NEW DELHI: Just when bankers were beginning to get comfortable with the term ‘rate cut’, an inevitable hike in the cash reserve ratio driven by liquidity concerns has caught them off guard.
Though some of the bankers have resigned to the fact that the only option left for RBI to handle inflows is a CRR hike, many feel RBI would maintain a stable monetary stance in its review later this month.
The review is scheduled five days after SEBI’s crucial board meet on October 25 that will witness new regulations to curb inflows on account of participatory notes. The bankers are of the view that credit demand will pick up as the busy season kicks in and only a stable interest regime will stimulate demand. While a 25 basis point increase will not have a huge impact for banks, it will send a wrong signal as far as interest rates are concerned, they say.
Considering that the rate cut cycle has just been put into action, going forward it would have to factor in a possible tightness in liquidity, in case of a hike in CRR. In a bid to boost slackening credit demand, banks are expected to cut rates during the festival season lasting till the end of the year to stoke credit offtake.

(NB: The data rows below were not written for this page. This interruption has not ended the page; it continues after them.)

Relaxed crystal structures

BaCdZnO3 (Imm2), relaxed in r2SCAN:
{"group": "Imm2", "cell": {"a": 3.554, "b": 4.465, "c": 11.153}, "sites": [["Ba", "2a", 0, 0, 0], ["Zn", "2a", 0, 0, 0.3223], ["Cd", "2a", 0, 0, 0.6952], ["O", "2a", 0, 0, 0.4994], ["O", "2b", 0.5, 0, 0.2283], ["O", "2b", 0.5, 0, 0.8183]]}

BaZn4O5 (Cmmm), relaxed in r2SCAN:
{"group": "Cmmm", "cell": {"a": 16.37, "b": 4.393, "c": 3.466}, "sites": [["Ba", "2a", 0, 0, 0], ["Zn", "4g", 0.1955, 0, 0], ["Zn", "4h", 0.3778, 0, 0.5], ["O", "2c", 0.5, 0, 0.5], ["O", "4h", 0.1335, 0, 0.5], ["O", "4g", 0.3165, 0, 0]]}

BaCdZnO3 (Pmmn), relaxed in r2SCAN:
{"group": "Pmmn", "origin": 2, "cell": {"a": 3.527, "b": 4.48, "c": 11.124}, "sites": [["Ba", "2a", 0.25, 0.25, 0.7675], ["Zn", "2a", 0.25, 0.25, 0.0567], ["Cd", "2a", 0.25, 0.25, 0.4315], ["O", "2a", 0.25, 0.25, 0.232], ["O", "2b", 0.25, 0.75, 0.0328], ["O", "2b", 0.25, 0.75, 0.4354]]}

Ba3Cd2Zn4O9 (Immm), relaxed in r2SCAN:
{"group": "Immm", "cell": {"a": 3.519, "b": 4.433, "c": 32.759}, "sites": [["Ba", "2a", 0, 0, 0], ["Ba", "4i", 0, 0, 0.3415], ["Zn", "4i", 0, 0, 0.0986], ["Zn", "4i", 0, 0, 0.4402], ["Cd", "4i", 0, 0, 0.2264], ["O", "2c", 0.5, 0.5, 0], ["O", "4i", 0, 0, 0.1583], ["O", "4j", 0.5, 0, 0.0679], ["O", "4j", 0.5, 0, 0.2721], ["O", "4j", 0.5, 0, 0.4096]]}

BaCdZnO3 (C2/m), relaxed in r2SCAN:
{"group": "C2/m", "cell": {"a": 11.589, "b": 4.503, "c": 7.108, "beta": 107.94}, "sites": [["Ba", "2b", 0, 0.5, 0], ["Ba", "2d", 0, 0.5, 0.5], ["Zn", "4i", 0.1914, 0, 0.354], ["Cd", "4i", 0.1853, 0, 0.8355], ["O", "4i", 0.0138, 0, 0.2523], ["O", "4i", 0.2955, 0, 0.1641], ["O", "4i", 0.3001, 0, 0.6343]]}

Ba3Cd2Zn4O9 (C2/m), relaxed in r2SCAN:
{"group": "C2/m", "cell": {"a": 15.322, "b": 4.441, "c": 10.663, "beta": 134.93}, "sites": [["Ba", "2d", 0, 0.5, 0.5], ["Ba", "4i", 0.5054, 0, 0.1717], ["Zn", "4i", 0.1832, 0, 0.1932], ["Zn", "4i", 0.1944, 0, 0.5255], ["Cd", "4i", 0.1878, 0, 0.8469], ["O", "2a", 0, 0, 0], ["O", "4i", 0.014, 0, 0.35], ["O", "4i", 0.2867, 0, 0.4545], ["O", "4i", 0.3045, 0, 0.7902], ["O", "4i", 0.2861, 0, 0.1369]]}

Ba3Cd2Zn4O9 (C2/m), relaxed in LDA:
{"group": "C2/m", "cell": {"a": 15.029, "b": 4.374, "c": 10.437, "beta": 134.81}, "sites": [["Ba", "2d", 0, 0.5, 0.5], ["Ba", "4i", 0.5045, 0, 0.1713], ["Zn", "4i", 0.1827, 0, 0.1927], ["Zn", "4i", 0.1944, 0, 0.5255], ["Cd", "4i", 0.1872, 0, 0.8464], ["O", "2a", 0, 0, 0], ["O", "4i", 0.014, 0, 0.3499], ["O", "4i", 0.2885, 0, 0.4561], ["O", "4i", 0.3057, 0, 0.7918], ["O", "4i", 0.2869, 0, 0.1377]]}

Ba5Cd4Zn6O15 (C2/m), relaxed in LDA:
{"group": "C2/m", "cell": {"a": 15.014, "b": 4.4, "c": 17.399, "beta": 134.4}, "sites": [["Ba", "2d", 0, 0.5, 0.5], ["Ba", "4i", 0.5017, 0, 0.1007], ["Ba", "4i", 0.4964, 0, 0.2984], ["Zn", "4i", 0.1819, 0, 0.1152], ["Zn", "4i", 0.1893, 0, 0.3092], ["Zn", "4i", 0.1963, 0, 0.7174], ["Cd", "4i", 0.1845, 0, 0.5129], ["Cd", "4i", 0.1885, 0, 0.9091], ["O", "2a", 0, 0, 0], ["O", "4i", 0.0107, 0, 0.2095], ["O", "4i", 0.0167, 0, 0.61], ["O", "4i", 0.2885, 0, 0.273], ["O", "4i", 0.2958, 0, 0.4699], ["O", "4i", 0.3017, 0, 0.6872], ["O", "4i", 0.3063, 0, 0.8758], ["O", "4i", 0.2871, 0, 0.0829]]}

Ba5Cd4Zn6O15 (C2/m), relaxed in r2SCAN:
{"group": "C2/m", "cell": {"a": 15.305, "b": 4.469, "c": 17.775, "beta": 134.52}, "sites": [["Ba", "2d", 0, 0.5, 0.5], ["Ba", "4i", 0.5028, 0, 0.1011], ["Ba", "4i", 0.4958, 0, 0.298], ["Zn", "4i", 0.1823, 0, 0.1154], ["Zn", "4i", 0.1892, 0, 0.309], ["Zn", "4i", 0.1965, 0, 0.7174], ["Cd", "4i", 0.1852, 0, 0.5136], ["Cd", "4i", 0.1892, 0, 0.9094], ["O", "2a", 0, 0, 0], ["O", "4i", 0.0106, 0, 0.2093], ["O", "4i", 0.0167, 0, 0.61], ["O", "4i", 0.2869, 0, 0.2721], ["O", "4i", 0.295, 0, 0.4693], ["O", "4i", 0.3004, 0, 0.6866], ["O", "4i", 0.3051, 0, 0.8749], ["O", "4i", 0.2861, 0, 0.0823]]}

Ba5Cd4Zn6O15 (Immm), relaxed in r2SCAN:
{"group": "Immm", "cell": {"a": 3.521, "b": 4.452, "c": 55.02}, "sites": [["Ba", "2a", 0, 0, 0], ["Ba", "4i", 0, 0, 0.2029], ["Ba", "4i", 0, 0, 0.4058], ["Zn", "4i", 0, 0, 0.0586], ["Zn", "4i", 0, 0, 0.2615], ["Zn", "4i", 0, 0, 0.4644], ["Cd", "4i", 0, 0, 0.1346], ["Cd", "4i", 0, 0, 0.3375], ["O", "2c", 0.5, 0.5, 0], ["O", "4i", 0, 0, 0.0941], ["O", "4i", 0, 0, 0.297], ["O", "4j", 0.5, 0, 0.0404], ["O", "4j", 0.5, 0, 0.1617], ["O", "4j", 0.5, 0, 0.2433], ["O", "4j", 0.5, 0, 0.3646], ["O", "4j", 0.5, 0, 0.4463]]}

Ba5Cd4Zn6O15 (C2/m), relaxed in r2SCAN:
{"group": "C2/m", "cell": {"a": 17.223, "b": 3.554, "c": 22.109, "beta": 140.4}, "sites": [["Ba", "2d", 0, 0.5, 0.5], ["Ba", "4i", 0.5064, 0, 0.1018], ["Ba", "4i", 0.4956, 0, 0.2975], ["Zn", "4i", 0.1834, 0, 0.1119], ["Zn", "4i", 0.1877, 0, 0.3097], ["Zn", "4i", 0.1936, 0, 0.7162], ["Cd", "4i", 0.1874, 0, 0.514], ["Cd", "4i", 0.1883, 0, 0.9119], ["O", "2a", 0, 0, 0], ["O", "4i", 0.009, 0, 0.2057], ["O", "4i", 0.0126, 0, 0.6056], ["O", "4i", 0.2097, 0, 0.2257], ["O", "4i", 0.1889, 0, 0.4107], ["O", "4i", 0.2143, 0, 0.6322], ["O", "4i", 0.2198, 0, 0.8276], ["O", "4i", 0.1896, 0, 0.018]]}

“In my opinion, the system needs a stable interest regime for now. If a hike in CRR is exercised as an option, it will send a wrong signal for interest rate. The markets are flush with liquidity and inflation is near-benign. I do not think that RBI will send a signal to the banks to increase interest rates. In the event of a CRR hike, banks will wait for an opportunity to increase rates again, though the impact itself may not be too significant. I expect a stable monetary policy,” said Punjab National Bank executive director K Raghuraman.
Rate cuts spurred by market leaders SBI and ICICI was slated to act as a cue to other lenders to take advantage of demand over the next 10 weeks by deploying credit at lower rates. Credit offtake has fallen to worrying levels of 23% this month, compared to the year-on-year growth of 31%.
“The current rate cycle is only spurred because of the festival season. It is not permanent in nature. If you notice, none of the banks have tinkered with their PLR,” Mr Pereira added.
But is a CRR hike the only way to absorb liquidity on account of inflows or will RBI go slow on intervention? “The pipeline of the flow is so strong that it will need to let the rupee appreciate. The government borrowing in the rest of the fiscal is in tandem with MSS issuance. It will act as a quasi-sterilisation measure," said HDFC Bank chief economist Abheek Barua. It is understood that sterilisation worth Rs 20,000 crore under MSS has been administered, after an increase in the limit up to Rs 2,00,000 crore for the current fiscal.